EU Advances Chat Control Legislation, Raising Mass Surveillance Fears and Impacting Privacy Coins

27.11.2025 22:31 2 sources negative

On November 26, 2025, EU member states agreed on a revised version of the Child Sexual Abuse Material (CSAM) regulation, commonly known as Chat Control, which removes mandatory message scanning but makes voluntary scanning permanent under EU law. This decision affects all 450 million Europeans using digital communication services and follows years of division, including opposition from Germany that helped block earlier mandatory proposals.

Privacy experts warn the legislation creates dangerous precedents for mass surveillance, with over 500 cryptographers and security researchers from 34 countries calling it technically infeasible. Real-world data highlights concerns: Swiss federal police report 80% false positives in machine-generated reports, and German authorities received over 99,000 false alarms in 2024 alone. The proposal includes vague language that could pressure platforms into implementing scanning systems, and review clauses allow for reconsideration of mandatory scanning every three years.
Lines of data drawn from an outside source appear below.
## W$_{32}$P$_{42}$Fe$_{26}$ glass
ML-r²SCAN results
remark: a learned potential made the glass
formation energy: -0.08 eV/atom

## As$_{39}$Si$_{16}$Se$_{45}$ glass
ML-r2SCAN+rVV10 results
remark: a learned potential made the glass
formation energy: -0.15 eV/atom

## W$_{73}$Zr$_{17}$Ni$_{10}$ glass
ML-r²SCAN results
remark: a learned potential made the glass
formation energy: 0.31 eV/atom

## amorphous Ta48Bi39Ti13 oxide
ML-r2SCAN+rVV10 results
remark: a learned potential made the glass
formation energy: -2.55 eV/atom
Properties predicted by machine learning for possibly hypothetical materials (not simulated directly).

Crystal & Space group & Theory & Elastic shear modulus [GPa] \\
\hline
Ta2SiGa2 & P4/mbm & ML-DFT-r2SCAN & 82 \\
Ta5TiVGe2B10 & P4/mmm, no. 123 & ML-DFT-r2SCAN & 174 \\
Sr3OTe2 & C2/c & ML-r²SCAN+rVV10 & 19.5 \\
Ba19O18(O2)2 & P4/mmm & ML-DFT-r2SCAN & 35.4 \\
La3Rh7Pd2 & R-3m & ML-DFT-r2SCAN & 48.6 \\
CuB6PdN6 & Pm-3m, no. 221 & ML-DFT-r2SCAN & 108 \\
Cd3Ga3Rh2N3O6 & P21, no. 4 & ML-r²SCAN+D4 & 46.8 \\
SrZn2CuSb3 & P-3m1, no. 164 & ML-DFT-r2SCAN & 17.0 \\
Mn2GaNi18Ir3 & P-1, no. 2 & ML-DFT-r2SCAN & 98 \\
K3In3Ge2Te8 & Pc, no. 7 & ML-DFT-r2SCAN & 8.4 \\
Y3PO6 & Imm2, no. 44 & ML-DFT-r2SCAN & 59 \\
Ge2Ga2O7 & P2/m, no. 10 & ML-DFT-r2SCAN & 68 \\
FrRbV2Ni2F12 & Imma, no. 74 & ML-r²SCAN+U & 31.6 \\
MgPtO2 & Fddd, no. 70 & ML-r²SCAN+U & 65 \\
Mo4Rh5Zn & P4/mmm, no. 123 & ML-DFT-r2SCAN & 134 \\
Te5O14I2 & P21, no. 4 & ML-r²SCAN+rVV10 & 25.3 \\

The legislation is part of the broader ProtectEU strategy, aiming to enable law enforcement decryption by 2030, and could require age verification, ending anonymous communication. It has already impacted cryptocurrencies, with exchanges like Kraken and Binance delisting privacy-focused tokens such as Monero (XMR) due to regulatory compliance. The agreement now moves to trilogue negotiations between the Council, European Parliament, and European Commission, with the Parliament previously opposing encryption scanning in 2023.